Currently JUCE does not support MIDI note names for either plugins or hosting. This is very important for drum plugins or else the user has no idea what sound each key triggers. I have implemented for VST2 plugin and host. I will look into VST3 and AU next.
I have a branch here where I am working on it, please consider merging into develop.
Whoa this is what I’m looking for! Thank’s for sharing this. I think that merging this into main JUCE framework is good, too
Can I ask you a simple idiot question?
Are there big differences between VST3 and VST2?
Is full re-implement required for use this method in VST3 environment?
Yes, big differences between VST2 and VST3, they are completely different. However, I’ve just implemented for VST3 and I think it’s working, or at least it’s working with my host and my test plugin.
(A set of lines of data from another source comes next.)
{"formula": "an O vacancy near the interface of amorphous HfO2 on amorphous InGa3Zn2O8", "case": "6.3 Å into the amorphous InGa3Zn2O8 from interface 2, total charge +1, reaction: H in the O vacancy → the vacancy + H on a nearby anion", "xc": "HISS + transition-state theory with a kT/h prefactor", "remark": "one path at one site in one model; not checked against measurements", "log10 of the ZPE-corrected forward rate constant in s⁻¹ at 125 °C": -6.0, "log10 of the ZPE-corrected forward rate constant in s⁻¹ at 400 °C": 2.0, "zero-point-corrected log10 of the reverse reaction rate in s⁻¹ at 125 °C": -11.2, "zero-point-corrected log10 of the reverse reaction rate in s⁻¹ at 400 °C": -1.1}
{"formula": "reaction Al(C2H5)2(Cp)* → Al(C2H5)(Cp)* + C2H5* on Al/Ni-terminated NiAl(110)", "xc": "RPBE//rev-vdW-DF2", "remark": "the reactant is unbound in this method, so this means little", "reaction barrier measured from the adsorbed reactant [eV]": 0.04}
{"formula": "unsupported 8-cation-layer ZrO2 (011) slab cleaved from the monoclinic P21/c phase", "case": "with 3 HF taken up on each face per 38 Å² cell", "xc": "r2SCAN+rVV10", "remark": "not checked against measurements; sensitive to the arrangement of H; the k-mesh can miss a band edge", "ionization energy averaged over both surfaces [eV]": 7.93, "E_vac − E_CBM averaged over both faces [eV]": 3.49, "theoretical E_gap (counting any surface states) [eV]": 4.44}
{"formula": "gas-phase reaction [IrCl(CO)2]2 → 2 IrCl(CO)2", "xc": "r2SCAN-D4//PBE0-D3(BJ)", "remark": "not checked against measurements", "enthalpy change of dissociation at 298 K [kJ mol⁻¹]": 205.2}
{"formula": "SiO2 on Si(001) (model 2)", "case": "Si atom (bonded to 1 H at 1.65 Å, 1 O at 1.72 Å and 3 Si at 2.39 to 2.43 Å; bonded to the added H; 2.1 Å into the Si from the interface) at interstitial H (charge -1; 3.1 Å into the Si from the interface) in a stack", "xc": "PBEsol ΔSCF on HSE06 geometries", "remark": "atoms' shifts narrowly missed their lab check; one small model of the interface; the frozen core made Si's shifts 12% too large in test molecules", "Si 2p core-level shift relative to the mean binding energy inside defect-free Si [eV]": 0.24, "initial-state part of ΔEB(Si 2p) w.r.t. the mean EB of interior sites in the Si with the defect absent [eV]": 0.09, "ΔBE(Si 2p), final-state term, w.r.t. mean line inside defect-free Si [eV]": 0.15}
{"formula": "dysprosium-doped wurtzite AlN (8.33% of cation sites)", "case": "stress-free, one quasi-random Al44Dy4N48 cell", "xc": "DFT (LDA)", "remark": "the same calculation in r2SCAN+rVV10 missed its lab check", "electromechanical coupling coefficient k_t² [%]": 9.9}
{"formula": "initially bare Ge(100), with buckled dimers (p(2×2)), after adsorbing 3.1 H per nm²", "case": "reaction H(g) → H(surface), 1.28 nm² cell", "xc": "rev-vdW-DF2//r2SCAN+rVV10", "remark": "r2SCAN+rVV10 missed its lab check on metals", "mean energy of reaction for building up this coverage from zero [eV]": -2.84}
{"formula": "amorphous Al2O3 with 7.2 F per nm²", "case": "surface Al atom (bonded to 4 O and F, and to Cl of the adsorbate; 1.7 Å below the adsorbate-free surface's top heavy atom) beside intact adsorbed ZrCl4, coverage 0.90 per nm²", "xc": "r2SCAN ΔSCF on r2SCAN+rVV10 geometries", "remark": "its lab check passed, but had no case like this; one small patch, and a learned potential made the glass; the surface is metastable, as it has a lower form; a bond of the surface opens", "Al 2p3/2 BE shift from the substrate signal [eV]": 0.47, "initial-state contribution to the Al 2p3/2 core-level shift relative to the substrate peak [eV]": 0.55, "Al 2p3/2 XPS shift due to final-state effects, measured from the substrate's own peak [eV]": -0.08}
{"formula": "RhSi thermal ALD with sequential [RhCl(CO)2]2 and SiH3N(CH3)2 pulses on Si-terminated RhSi(011) (MnP-type cell with b < a < c)", "case": "doses: 10 Pa for 2 s then 100 Pa for 10 s, with 5 s purges", "xc": "a mean-field microkinetic model on r2SCAN+rVV10//rev-vdW-DF2 (worse than guessing on published processes)", "remark": "this model missed its lab check; growth from the precursor alone may be false; the model has no sink for the precursor's carbon, so any that stays limits growth; some by-products' volatility is assumed; saturation is unsure, as dense layers rebuild the surface; a dose's limit may be the assumed depth at some temperatures", "lower limit of the ALD temperature window (scanned from 50 to 400 °C) [°C]": 325}
{"formula": "Si(SiH3)3-H + H2O (aqueous Si–H cleavage, NH3-assisted, Si cluster model)", "case": "3 further explicit waters, etchant at 1 mol/L, associative path", "xc": "ωB97M-V/C-PCM//B3LYP-D4", "remark": "this method missed its lab check; the change with temperature is unreliable", "log10(k_Eyring/s⁻¹) per bond at 80 °C with 1 mol/L etchant": -5.7}
{"formula": "N on O's site in amorphous In-Ga-Zn oxide (In:Ga:Zn = 2:1:3)", "case": "at an O site originally bonded to Zn at 1.98 Å, Zn at 2.02 Å, In at 2.07 Å, In at 2.23 Å", "xc": "DFT (r2SCAN)", "remark": "a learned potential made the glass; not checked against measurements, and a related check on crystals missed; a single hole may be bound too weakly; one site in one model", "effective U of the defect [eV]": 0.43}
{"formula": "fluorinated m-HfO2(-111), F areal density 18.3 × 10¹⁴ cm⁻²", "case": "etch step *HfF4 + HCl(g) → *HfF4-Cl + H (on 1 O) (HCl splitting its H-Cl bond), at a site where one Hf atom starts bonded to O at 1.96, O at 1.98, O at 2.22, F at 2.01, F at 2.05, F at 2.14, F at 2.34 Å, 1.31 nm² cell", "xc": "r2SCAN+rVV10", "remark": "the surface is metastable, as it has a lower form", "new hafnium–chlorine bond length in the product [Å]": 2.46}
{"formula": "Mo substituting for one Ir atom 0.7 Å beneath the stepped Ir(211) surface", "xc": "BEEF-vdW on rescaled rev-vdW-DF2 geometries", "remark": "the same calculation in rev-vdW-DF2 missed its lab check on pure metals", "Mo-for-Ir substitution energy vs. solid molybdenum and iridium [eV]": -0.87, "segregation energy relative to the equivalent site 4.6 Å below the surface (negative if this site is favored) [eV]": 0.19}
{"formula": "gas-phase dissociation Ru(dmbd)(CO)2 → Ru(CO)2 + dmbd", "case": "dmbd: 2,3-dimethylbutadiene", "xc": "PBE0-D3(BJ)//ωB97X-D3(BJ)", "remark": "not checked against measurements", "ΔE_diss(0 K) [eV]": 2.80}
{"formula": "bare Au(111)", "case": "ordered monolayer of the alkyne C10H18 (R-C≡CH → RCC* + ½ H2, R = octyl), 3.92 molecules per nm², 2 per cell", "xc": "rev-vdW-DF2", "remark": "this kind of calculation missed its lab check; without the herringbone reconstruction", "z_max(molecules) − z_max(uncoated surface), excluding H atoms [Å]": 9.2}
{"formula": "hexagonal La2O3", "sg": "P-3m1", "case": "vacancy of O, charge +1, spin 1/2, on the O site with 6 La at a mean 2.73 Å, about D3d symmetry", "xc": "r2SCAN on HSE06 geometries", "integrated spin density summed over all La sites [electrons]": 0.74, "integrated spin density summed over all O sites [electrons]": 0.26}
{"formula": "Mg-Ta co-doped wurtzite AlN with 25% Mg and 12.5% Ta on the cation sites", "case": "(0001) film at +3% biaxial strain, one quasi-random Al30Mg12Ta6N48 cell, lowest unconstrained path found for polarization reversal in 48 formula units", "xc": "r2SCAN+rVV10", "V/N_cation at the transition state [Å3]": 22.87, "c/a ratio at the transition state": 1.451, "theoretical E_gap (at the transition state) [eV]": 2.18}
{"formula": "the gas-phase dissociative electron attachment e⁻ + B(CH2tBu)Cl2 → BCl2⁻ + CH2tBu", "xc": "B2GP-PLYP-D3(BJ)//ωB97X-D3(BJ)", "remark": "not checked against measurements", "thermochemical reaction threshold ΔE(0 K) [eV]": 3.11}
{"formula": "solid Ga(C11H22N3Si2)(Me)2 (C11H22N3Si2 has SMILES C[Si](C)(C)[N-]c1cccc(N[Si](C)(C)C)n1)", "case": "molecular crystal, space group P21/c, 4 formula units per primitive cell, hypothetical packing copied from the Al analogue", "xc": "r2SCAN-D4//rev-vdW-DF2", "remark": "the same calculation in rev-vdW-DF2 missed its lab check on differences between like compounds", "vibrationless sublimation energy Δ_subE at 0 K [kJ mol⁻¹]": 110.5, "approximate solid-to-gas enthalpy change at 298 K (static energy change − 2RT) [kJ mol⁻¹]": 105.5, "D4 dispersion correction to the static sublimation energy [kJ mol⁻¹]": 76.2}
{"formula": "Mo(110) surface with a 1/2 ML (2×1) oxygen overlayer in threefold sites", "case": "surface Mo atom (bonded to O and 10 Mo, and to C of the adsorbate; 1.1 Å below the adsorbate-free surface's top heavy atom) beside intact adsorbed benzaldehyde, coverage 0.89 per nm²", "xc": "r2SCAN ΔSCF on r2SCAN+rVV10 geometries", "remark": "its lab check passed, but had no case like this", "molybdenum 3d5/2 electron binding energy below the Fermi level after calibration against a single experimental peak [eV]": 227.87, "Mo 3d5/2 BE shift from the substrate signal [eV]": -0.03, "initial-state contribution to the Mo 3d5/2 core-level shift relative to the substrate peak [eV]": 0.08, "Mo 3d5/2 XPS shift due to final-state effects, measured from the substrate's own peak [eV]": -0.11}
{"formula": "bare Ru(0001) surface", "case": "In atom (in C2H6In; bonded to 2 C, and to 3 Ru of the surface) of the adsorbed product of the step InMe3 → InMe2* + Me*, coverage 0.99 per nm²", "xc": "PBEsol ΔSCF on r2SCAN+rVV10 geometries", "remark": "not checked against measurements; the product may have lower forms", "core-level In 3d5/2 binding-energy shift (relative to In bonded to 3 C in gaseous InMe3, after adding the adsorbate-free surface's work function) [eV]": -1.87}
{"formula": "wurtzite AlN", "case": "vacancy–O defect pair (Va(N)–O(N)), charge -1, spin 1/2, about Cs symmetry, nucleus: Al with 2 N at 2.01 to 2.02 Å and 1 Al at 2.61 Å, with the most spin", "xc": "hybrid DFT (HSE06)", "remark": "the isotropic part lacks core polarization", "aluminum-27 A-tensor principal value closest to zero [MHz]": -12.5, "²⁷Al principal hyperfine constant Aii (middle in magnitude) [MHz]": -22.8, "principal ²⁷Al hyperfine coupling of largest magnitude [MHz]": 33.9}
{"formula": "a Si dangling bond (backed by two Si and one O) near the interface of ZrO2/SiO2 on Si(001)", "case": "0.6 Å into the Si from interface 1, the upper (001) face of Si against SiO2", "xc": "hybrid DFT (HSE06)", "remark": "one site in one model; one charge is only metastable; this method failed its lab check", "Et − Ev (0/-1), Si [eV]": 1.35, "(0/-1) charge transition level below the CBM of Si [eV]": -0.22, "(0/-1) charge transition level above the VBM of amorphous SiO2 [eV]": 5.31, "trap depth below the conduction band of amorphous SiO2, 0/-1 transition [eV]": 2.16, "(0/-1) charge transition level above the VBM of amorphous ZrO2 [eV]": 4.44, "trap depth below the conduction band of amorphous ZrO2, 0/-1 transition [eV]": 0.62}
{"formula": "gas-phase dissociative ionization e⁻ + AlMe2(tBu) → AlMe(tBu)⁺ + CH3 + 2 e⁻", "xc": "ωB97M-V//ωB97X-D3(BJ)", "remark": "not checked against measurements", "thermochemical reaction threshold ΔE(0 K) [eV]": 9.48}
{"formula": "α-quartz SiO2", "sg": "P3221", "case": "B on Si's site next to C on O's site, charge -1, spin 1, about C1 symmetry, nucleus: O with 2 Si at 1.60 to 1.64 Å, 2.84 Å from the atom with the most spin", "xc": "r2SCAN on HSE06 geometries", "remark": "in a test radical the isotropic part was over 25% off the all-electron value", "a_iso(¹⁷O) [MHz]": -4.17, "axial component of the ¹⁷O hyperfine tensor, (A∥ − A_iso)/2 [MHz]": -2.29}
{"formula": "the gas-phase dissociation GaCl(AsH3) → Ga(AsH3) + Cl", "xc": "B2GP-PLYP-D3(BJ)//ωB97X-D3(BJ)", "remark": "not checked against measurements", "ΔE_diss(0 K) [eV]": 4.69}
{"formula": "gas-phase dissociation Mo(PhEt)(CO) → Mo(CO) + PhEt", "case": "PhEt: ethylbenzene", "xc": "ωB97M-V//ωB97X-D3(BJ)", "remark": "not checked against measurements", "ΔE_diss(0 K) [eV]": 2.80}
{"formula": "H2S on H-terminated Si(110), all top-layer Si dangling bonds capped by H", "case": "coverage 0.80 per nm², intact", "xc": "RPBE-D3//r2SCAN+rVV10", "remark": "not checked against measurements", "binding energy to the surface (negative if bound) [eV]": -0.16}
{"formula": "reactant complex for MoOF4(g) + SiH(OSiH3)3(g) → MoO(Si(OSiH3)3)F3(g) + HF(g)", "case": "singlet; second reactant: a molecular model of a hydride; surface modeled: silica", "xc": "ωB97X-D3(BJ)", "interatomic distance R(Mo-F) for the bond cleaved during the reaction [Å]": 1.84, "bond order (Mayer) of the Mo–F bond broken on going from reactants to products": 0.93, "interatomic distance R(H-Si) for the bond cleaved during the reaction [Å]": 1.46, "bond order (Mayer) of the H–Si bond broken on going from reactants to products": 0.99, "Mo-Si bond distance (bond that forms during the reaction) [Å]": 3.52, "molybdenum-silicon bond order from Mayer analysis for the bond that the reaction forms": 0.00}
{"formula": "the gas-phase reaction [GaF3]2 → 2 GaF3", "xc": "a collision-limit estimate on ωB97M(2)//PBE0-D3(BJ)", "remark": "not checked against measurements", "log10 of the upper limit to the high-pressure-limit rate constant (s⁻¹) at 200 °C": -0.3, "log10 of the upper limit to the high-pressure-limit rate constant (s⁻¹) at 300 °C": 2.9, "log10 of the upper limit to the high-pressure-limit rate constant (s⁻¹) at 400 °C": 5.2}
{"formula": "the gas-phase dissociation WO2I⁻ → WOI⁻ + O", "xc": "ωB97M-V//ωB97X-D3(BJ)", "remark": "not checked against measurements; spin-contaminated; a ground state's spin is unsure", "ΔE of dissociation at 0 K [eV]": 7.61}
{"formula": "attack of H3PO4(aq) that breaks the Si–N bond of Si(NHSiH3)3-NH2 (a cluster representing silicon nitride)", "case": "3 further explicit waters, etchant at 1 mol/L, associative path", "xc": "ωB97M-V/SMD//B3LYP-D4", "remark": "this method missed its lab check", "electronic energy of the pre-reaction complex with respect to the separated reactants [kJ mol⁻¹]": -75.4, "Eel(TS1, Si-O formation) − Eel(separated reactants) [kJ mol⁻¹]": -58.8, "electronic energy of adduct IM1 with respect to the separated reactants [kJ mol⁻¹]": -105.4, "electronic energy of TS2 (H transfer) relative to the separated reactants [kJ mol⁻¹]": -92.8, "electronic energy of the second reaction intermediate (adduct) measured from the reactants at infinite separation [kJ mol⁻¹]": -115.7, "electronic energy of the third transition state (Si–N bond breaking) with respect to the separated reactants [kJ mol⁻¹]": -82.5}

If anybody knows of any plugins to test with, that would be helpful. For VST2 I’m testing with Xfer Nerve, however they don’t have a VST3 version.
Oh, oh!
I tried to build the sample PitchNames, but it seems not working in my DAW. I’m using FL Studio on Mac.
I don’t know whether FL’s not supporting VST3’s key naming method, but umm, did you tried it?
I thought I can do something with vst2wrapper (the document also described it just by adding cpp and few lines of code.) But compiling has failed. there was no vst2.x folder in plugininterfaces, so I downloaded older version of vst3 sdk by searching web, but failed. I think it’s now right way.
This is awesome! Patched VST3 code, can confirm it works in Reaper (although labels didn’t show up when I lazily assignes same name to all notes at first). Labels don’t show up in Cubase, but apparently you’re supposed to use Expression Maps anyway, so they’re not that useful. Haven’t tried other VST3 hosts yet.